Most of the houses are built on stilts because the river still covers the islands occasionally. They ranged from simple weekend cottages to almost palatial mansions. Like the Rio de la Plata itself, the water was very muddy. That didn't stop people from swimming in it, though. On the boat we got acquainted with a Filipino couple, now living in New York. Our bus returned to Buenos Aires on the Pan American highway, which is, or at least is in the process of becoming, a modern limited access highway. We were back to the condo before seven and had a snack of cookies, coffee, and fruit.
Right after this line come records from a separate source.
## cubic perovskite PbSnO3 in Pm-3m
GLLB-SC results
electron effective mass: 0.30 m₀

## In3Sb2As in P3m1, +2.25% shear strain between [0001] and [11-20]
RPBE results
strain energy: 1.012 meV atom⁻¹
tangential stress: 0.400 GPa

PdSnSe4 (C2/m) (started as P-1) was studied in r2SCAN+rVV10, where its shortest interatomic distance involving Pd equals 2.528 angstrom.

First-principles data

At the r2SCAN level, Sr3PaO6 (space group R-3) shows a net magnetic moment μ of 0.1 Bohr magnetons per atom.

According to r2SCAN+U, Li3Sr2MoO6 (space group C2/m) has a net magnetic moment μ of 0.0 Bohr magnetons per atom.

According to r2SCAN, rhombohedral Na4Pu3SbS8 (space group R-3m, No. 166) has a net magnetic moment μ of 0.9 Bohr magnetons per atom.

According to r2SCAN+U, NaMnPO4 (space group Cmcm) has a net magnetic moment μ of 0.0 Bohr magnetons per atom.

According to r2SCAN, orthorhombic Y2ScIn2 (space group Immm, No. 71) has a net magnetic moment μ of 0.2 Bohr magnetons per atom.

According to r2SCAN+rVV10, K3AgMg2Cl9 (space group C2/m) has a net magnetic moment μ of 0.0 Bohr magnetons per atom.

At the r2SCAN+U level, tetragonal CuCrSbO6 (space group P42nm, No. 102) shows a net magnetic moment μ of 0.0 Bohr magnetons per atom.

At the r2SCAN+rVV10 level, monoclinic PdV2Se2S4 (space group C2/m, No. 12) shows a net magnetic moment μ of 0.0 Bohr magnetons per atom.

At the r2SCAN level, hexagonal CoIr5 (space group P-62m, No. 189) shows a net magnetic moment μ of 0.0 Bohr magnetons per atom.

At the r2SCAN+U level, orthorhombic MgMnO4 (space group C2221, No. 20) shows a net magnetic moment μ of 0.2 Bohr magnetons per atom.

At the r2SCAN level, orthorhombic CrFeCoGe (space group Imm2, No. 44) shows a net magnetic moment μ of 0.0 Bohr magnetons per atom. When CrFeCoGe (F-43m) is measured, the saturation moment per atom is 0.75 μB (polycrystal, 5 K, M(H) in a PPMS).

According to r2SCAN, rhombohedral Cs2Zn3PuF12 (space group R-3m, No. 166) has a net magnetic moment μ of 0.2 Bohr magnetons per atom.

DFT-r2SCAN predicts that LaAg2Zn3 in P6/mmm has a shear modulus G of 37 GPa and an elastic modulus of 97 GPa.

crystal	symmetry	case	method	remark	result
NbRuGe	P-62m	99Ru Mössbauer spectrum	r²SCAN	-	Ru Mössbauer isomer shift with respect to ruthenium metal -0.32 mm/s; Ru quadrupole interaction eQV_zz -0.16 mm/s; electric field gradient Vzz at Ru -2.04 ×10²¹ V/m²; asymmetry parameter of the electric field gradient at Ru 0.32
YNiSi3	I4mm	-	r²SCAN	-	free-carrier plasma frequency 5.09 eV; rms electron group velocity at EF 7.90 ×10⁵ m/s; electrical resistivity times electron MFP 16.3 ×10⁻¹⁶ Ω m²; smallest intraband plasma frequency 3.42 eV; largest intraband plasma frequency 5.74 eV; product of resistivity and electron mean free path along the most favourable axis 13.5 ×10⁻¹⁶ Ω m²
SrY2S4	I-42d	-	r²SCAN	-	electric field gradient Vzz at Sr 3.79 ×10²¹ V/m²; asymmetry parameter of the electric field gradient at Sr 0.00; magnitude of CQ(Sr) 28.0 MHz; highest ν_NQR(Sr) 4.66 MHz; electric field gradient Vzz at Y 7.62 ×10²¹ V/m²; asymmetry parameter of the electric field gradient at Y 0.43
Ba2AgAu2	C2/m	-	r²SCAN	metallic, and in good metals electrons carry most of the heat	bulk modulus divided by modulus of rigidity 2.35; longitudinal speed of sound 2.55 km s⁻¹; transverse wave speed cT 1.33 km s⁻¹; Debye sound velocity vD 1.49 km s⁻¹; Debye temp. 141 K; minimum lattice thermal conductivity 0.29 W/m-K
Sn4SbSe3	I4/mmm	-	r2SCAN+rVV10	-	Sn 5s PDOS at EF (states/eV/Sn atom) 0.13; Sn 5p PDOS at EF (states/eV/Sn atom) 0.19; Sb 5s PDOS at EF (states/eV/Sb atom) 0.057; Sb 5p PDOS at EF (states/eV/Sb atom) 0.63; Se 4p PDOS at EF (states/eV/Se atom) 0.14
PdGeF6	P-31c	-	r²SCAN	-	E_hull 10 meV atom⁻¹; cohesive energy (E_coh) 3.84 eV/atom; crystal density 5.01 g/cm3
UHfN2	R-3m	-	r²SCAN	-	Hf–N nearest-neighbor distance 2.24 Å; U–N nearest-neighbor distance 2.49 Å
C4H10Cl2N6O4Zn	P21/c	-	r2SCAN+rVV10	-	effective mass of holes at 6° to the bc-plane normal 2.7 m_e; hole band mass in a direction inclined at 6° to [001] 3.7 m_e; hole eff. mass (b direction) 10 m_e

We ran MACE-MPA-0 (machine-learned potential) on BaCdS2O8 [#148] and found that its G_VRH is 22.75 GPa, its Hill Young's modulus EH is 58.35 GPa, its elastic stiffness c11 is 85.90 GPa, its elastic stiffness c12 is 33.08 GPa, its elastic stiffness c13 is 33.91 GPa and its elastic stiffness c33 is 47.15 GPa.
We ran MACE-MPA-0 (machine-learned potential) on K2ZrTaN6 [#225] and found that its vL (polycrystal) is 5.620 km s⁻¹, its transverse wave speed cT in a polycrystalline solid is 2.828 km s⁻¹ and its θD from elastic constants is 375.1 K.
When CaCuFeGe2 [#119] is calculated with vdW-DF-cx (remark: not the ground state; doubtful: it includes the strain energy of another functional's geometry), the heat of formation is -0.36 eV/atom.
When La4WAs2Te [#10] is calculated with r²SCAN+SOC, the average volume per atom is 30.6 Å^3/atom.
When YScAlIn3Te6 [#1] is calculated with DFT-PBEsol, the theoretical bandgap is 0.20 eV.
We ran GFN1-xTB (tight binding) on Ge2Si2C [#44] and found that its electronic DOS in a window of about ±0.2 eV centered on the Fermi energy is 0.105 states/eV per atom.
We ran WC on CrPt6Au [#123] (no spin) and found that its electronic DOS in a window of about ±0.4 eV centered on the Fermi energy is 1.258 states/eV per atom.
When BaSrGe2Se4 [P2/m] is calculated with DFT-PBEsol, the heat of formation is -1.05 eV/atom.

| compound | system | theory | remark | minimum B-Cu distance [Å] | Q_Bader of solute B [e] | normal expansion relative to the clean grain boundary [Å] |
|---|---|---|---|---|---|---|
| B at the coherent twin boundary of a Σ3 (111)[1-10] symmetric tilt bicrystal of fcc Cu | interstitial, 1.51 solute atoms per nm² | r2SCAN | the solute's site lies off the boundary plane | 1.94 | -0.25 | 0.09 |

First-principles data

Au2Ca (space group I4/mmm), wavelength: 633, thickness: 10; DFT-PBEsol; least plasma energy over polarisations: 4.37 eV; ratio of the second-greatest to the greatest of the three principal plasma energies: 0.75; width of the clear window above the lowest plasmon: 0.00 eV; reflectance at 633 nm: 68 %; plasmonic quality −ε1/ε2 at 633 nm: 0.35; lightness L*: 86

compound  case  method  remark  lower bound on log₁₀ of the uptake rate on H-passivated SiGe relative to that on Al₂O₃ (T = 400 °C)  lower bound on log₁₀ of the uptake rate on H-passivated SiGe relative to that on Al₂O₃ (T = 500 °C)  lower bound on log₁₀ of the uptake rate on H-passivated SiGe relative to that on Al₂O₃ (T = 600 °C)  upper limit of log10(uptake rate on H-terminated SiGe / uptake rate on Al₂O₃) at 400 °C  upper limit of log10(uptake rate on H-terminated SiGe / uptake rate on Al₂O₃) at 500 °C  upper limit of log10(uptake rate on H-terminated SiGe / uptake rate on Al₂O₃) at 600 °C
Si0.5Ge0.5(100)-(2×1), with one H on each dimer atom versus amorphous Al2O3 with 7.2 OH per nm²  initial uptake of SiH2Cl2 with no inhibitor, precursor at 10 Pa  transition-state theory on ωB97M-V//r2SCAN+rVV10 (no better than guessing on published processes)  r2SCAN+rVV10 missed its lab check on sticking probabilities; first steps on ideal surfaces, not a film's selectivity; one patch of a glass that a learned potential made; the limits are for a further step that takes 1 s or no time; the slab has a lower form; this approach missed its lab check on selectivity; uptake on Al2O3 may be too high  -15.4  -13.7  -12.3  -12.7  -11.4  -10.3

r²SCAN+rVV10 gives KV3O8 (Pc) a magnetization M of 0.00 μB/atom.
HSE06 predicts that ordered Hf₀.₅Zr₀.₅OSe (P2₁, No. 4) has a calculated minimum direct band gap of 3.71 eV.
r2SCAN gives the (001) surface plane of Bi₁₁Ni₇CoZrEr₁₀ (P1, No. 1) (remark: on the first side of (001), C next to Co, H to Co and Er) a r2SCAN CH₄* dissociation barrier of 0.18 eV, a TS energy for CH₄ bond scission calculated with the r2SCAN meta-GGA of -0.02 eV and a DFT-r2SCAN energy of side-by-side CH₄ dissociation products of -0.53 eV.
r2SCAN predicts that ZrTaVIr3Sn2Bi (Cm) has a G of 66 GPa and a modulus of elasticity of 175 GPa.
r2SCAN predicts that the (001) surface plane of SnPd₅Sc (P4/mmm, No. 123) has a work function φ of 4.68 eV.
r2SCAN gives TiP₂O₇ (P2₁/c, No. 14) a volume of 12.9 Å3/atom.
r²SCAN+rVV10 gives HfSr₂Se₄ (Pbam, No. 55) a crystallographic density D_x of 5.70 g/cm3, a formation energy ΔE_cp relative to the most competing phases of 39 meV atom⁻¹ and a cohesive energy of the solid of 5.04 eV/atom.
r2SCAN predicts that the (103) surface of Ni2ZnSi (P4/mmm) (no spin) has a surface formation energy of 1.58 J m-2.
r²SCAN+rVV10 predicts that the (0001) surface of 2H-NbS2 (P63/mmc) has a work function φ of 6.28 eV.
r²SCAN+U predicts that Mo₂Ra₃O₉ (R-3c, No. 167) (remark: without LO-TO splitting) has a highest Γ-point phonon frequency of 837 cm-1.
HSE06 gives GdSnI8O23Cl (P1) a calculated minimum direct band gap of 3.93 eV.
In experiments on Mn4Si7 (P-4c2), the formation enthalpy is -73.7 kcal/mol (tetragonal, 298 K). HSE06 predicts that Mn₄Si₇ (P-4c2, No. 116) has an E_form of 0.09 eV/atom.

## B2 ScAl (Pm-3m, #221), (211) facet
r2SCAN results
surface formation energy: 1.50 J m⁻²

## ordered In0.5Al0.5P (I-42d, #122)
r2SCAN with spin-orbit coupling results
spin-orbit split-off energy Δ_SO (r2SCAN): 0.078 eV
r2SCAN spin splitting at the valence band maximum: 0.000 meV
valence-band-edge Rashba constant calculated with r²SCAN: 0.02 eV Å
r²SCAN spin-splitting energy ΔE at the CBM: 1 meV
α_R (CBM, r2SCAN): 0.11 eV Å

## Ti2InB2 (P63/mmc, #194)
r2SCAN results
ΔE_f: -0.80 eV per atom

## Pb2Fe3O8 (C2/m)
r2SCAN results
cell volume per atom: 12.4 A^3/atom

## PdPt4Ga3 (Cmmm, #65)
PBE results
cell volume per atom: 15.2 A^3/atom

## rhombohedral BaTiO3
HSE06 results
cell volume per atom: 12.9 A^3/atom
measured: volume = 12.83 Å³/atom (diffraction)

## Tl3PS3 (R3m, #160)
HSE06 results
calculated band gap E_g: 1.16 eV

## RbPb2ClF4 (Amm2, #38)
HSEsol results
calculated band gap E_g: 4.02 eV

## Fe3GeN4 (Pmn21, #31)
r2SCAN results
magnetic moment: 0.00 μB/atom

## Be2B2O5 (Cmc21)
DD-r2SCANH results
calculated band gap E_g: 11.75 eV

## Li4SmCd5 (P4/m, #83)
a learned potential, on a structure that the potential relaxed and DFT didn't results
volume after relaxation with a machine-learning interatomic potential instead of DFT: 19.92 A^3/atom
MLIP formation energy (MLIP-relaxed structure, no DFT relaxation): -0.204 eV per atom
MLP-predicted formation energy with respect to competing phases for a structure relaxed by the MLP only, without DFT: 49 meV atom⁻¹

## Li2AgF4 (Aea2)
r2SCAN results
largest local moment: 0.45 μB
μ_0M_s: 0.00 T
ferromagnetic stabilization energy relative to the lowest competing magnetic order: -67 meV per magnetic atom

## LaMo4B4 (P42/n, #86)
r2SCAN results
ΔE_f: -0.28 eV per atom

## CsGdS2 (R-3m, #166)
r2SCAN results
theoretical density: 4.92 g cm⁻³
energy relative to competing phases: -174 meV atom⁻¹
atomisation energy per atom: 4.76 eV per atom

## NaBO2 (R-3c, #167)
HSE06 results
ΔE_f: -2.28 eV per atom
measured: NaBO2 (trigonal, R-3c): formation enthalpy = -976 kJ/mol (298 K)

## Lu3Fe5O12 (Ia-3d, #230)
r2SCAN+U results
magnetic moment: 0.25 μB/atom
measured: saturation moment per atom = 0.254 μB (garnet)

## LaHfSbO6 (P312)
r2SCAN results
cell volume per atom: 14.4 A^3/atom

## TcMn6Ir6 (P4/m, #83)
r2SCAN results
cell volume per atom: 13.7 A^3/atom

## CsK2Cu3As2 (R-3m, #166)
PBE results
magnetic moment: 0.00 μB/atom

## La2Au3Sb (Pmm2, #25)
r2SCAN results
ΔE_f: -0.96 eV per atom

## Sc5Ge3 (P63/mcm, #193)
PBE results
cell volume per atom: 20.3 A^3/atom

## Tl2WCl6 (P4/mnc, #128)
r2SCAN+U+rVV10 results
magnetic moment: 0.00 μB/atom

## LaYGe3 (C2221, #20)
r2SCAN results
ΔE_f: -0.83 eV per atom

## ThOSe (P213, #198)
PBE results
cell volume per atom: 21.5 A^3/atom
measured: ThOSe (P4/nmm): volume = 19.10 Å³/atom (diffraction)

## LiAuS (Cmme, #67)
HSE06 results
calculated band gap E_g: 2.03 eV

## CsLuSnS4 (C2/m, #12)
r2SCAN+rVV10 results
bulk modulus: 27 GPa

## Ba2Au15As2 (C2/m), no spin
r2SCAN results
cell volume per atom: 21.1 A^3/atom

## KAgO2 (Pmmm)
r2SCAN+rVV10 results
magnetic moment: 0.00 μB/atom

## Cu2MnAl Heusler alloy
PBE results
largest local moment: 3.37 μB
μ_0M_s: 0.78 T
magnitude of the spin polarisation P at the Fermi energy: 0.0 %
ferromagnetic stabilization energy relative to the lowest competing magnetic order: 130 meV per magnetic atom
measured: ordered moment = 3.7 μB (for Mn, 77 K, neutron diffraction), saturation magnetisation = 0.912 T (low temperature, T to 0 K)

## Li2GeWO6 (R3, #146)
r2SCAN results
ΔE_f: -2.17 eV per atom

## Rb3Au2 (P4/mbm)
r2SCAN results
cell volume per atom: 40.3 A^3/atom

## NiMnF4 (P21/c)
r2SCAN+U results
ΔE_f: -2.63 eV per atom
lone Si in polar HfO2 at Δμ(O) = −1.8 eV by VASP (HSE06 single points, Freysoldt) → relaxation energy of the first electron 1.86 eV, optical depth of the first electron 2.77 eV, correlation energy U 0.0344 eV, binding energy 0.000 eV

r²SCAN+SOC predicts that wurtzite CdSe in P63mc (remark: without LO-TO splitting) has a highest zone-center phonon of 184 cm⁻¹.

First-principles data

| formula | symmetry | case | functional | remark | result |
|---|---|---|---|---|---|
| trigonal InGa5P2Bi4 | P3m1 | - | r2SCAN | - | density of states within about 0.4 eV of the Fermi level 0.127 states/eV per atom |
| tetragonal La2Zn5Al3 | P-4m2 | at 3 GPa | AM05 | - | calculated band gap 0.00 eV |
| tetragonal Ca5Au4Mg | P4/mmm | +2.4% uniaxial strain along [001] | r2SCAN+D3(BJ) | - | calculated band gap 0.00 eV |
| rhombohedral NaBe4Sb3 | R-3m | - | SevenNet-l3i5 (machine-learned potential) | - | elastic constant C11 67.28 GPa; elastic constant C12 70.98 GPa; elastic constant C13 27.80 GPa; elastic constant C33 61.67 GPa; elastic constant C44 3.19 GPa |
| HfAlGe | Cmcm | +1.5% biaxial strain in the (001) plane | PBEsol | - | density of states within about 0.2 eV of the Fermi level 0.419 states/eV per atom; energy relative to the unstrained cell 3.530 meV/atom; mean in-plane stress, positive in tension 2.261 GPa |
| trigonal InAl2NAs2 | P3m1 | - | r2SCAN | - | volume 20.0 Å³ per atom |
| CrMn2Pt | Fm-3m | on the lattice of CrMn2Co | r2SCAN | doubtful | net magnetic moment 1.45 μB per atom |
| NaAgMnTe2 | Cm | at 0.5 GPa | MACE-MPA-0 (machine-learned potential) | - | volume 28.1 Å³ per atom |
| orthorhombic BaSr2FeO5 | Immm | spins ferromagnetic | PBEsol | - | volume 14.2 Å³ per atom |
| orthorhombic PbH3Br | Cmc21 | at 7.5 GPa | r2SCAN+D3(BJ) | - | volume 14.5 Å³ per atom |
| tetragonal Ag3CuS2 | I41/a | +1.6% biaxial strain in the (001) plane, other dimensions held | mTASK | doubtful | hole mass (harmonic mean over directions) 0.860 m_e |
| monoclinic Zr4Se3S | C2 | - | r2SCAN | - | volume 19.6 Å³ per atom |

Carlo, Norma, and Marta picked us up at nine to take us to Ruth's for dinner. There we met Ruth's combination maid and cook, Elina, who prepared a delicious meal of shrimp salad, lomo, and a type of flan. Like Carlos, Ruth also had her collection of pictures with celebrities, always accompanied by her husband, who had been the Chief Justice of the International Court of Justice in The Hague. There was a photo of them with Pope John Paul II, one with Queen Beatrix of the Netherlands, and another with the Queen of Denmark.

After dinner (and chocolates), Ruth put our tape of Iguacu in a U.S.-type VCR. By the time we got it adjusted, everyone but us was falling asleep, so I turned it off. It was midnight when we left. I had developed a head cold and wasn't feeling very well. It was one a.m. by the time we got to bed.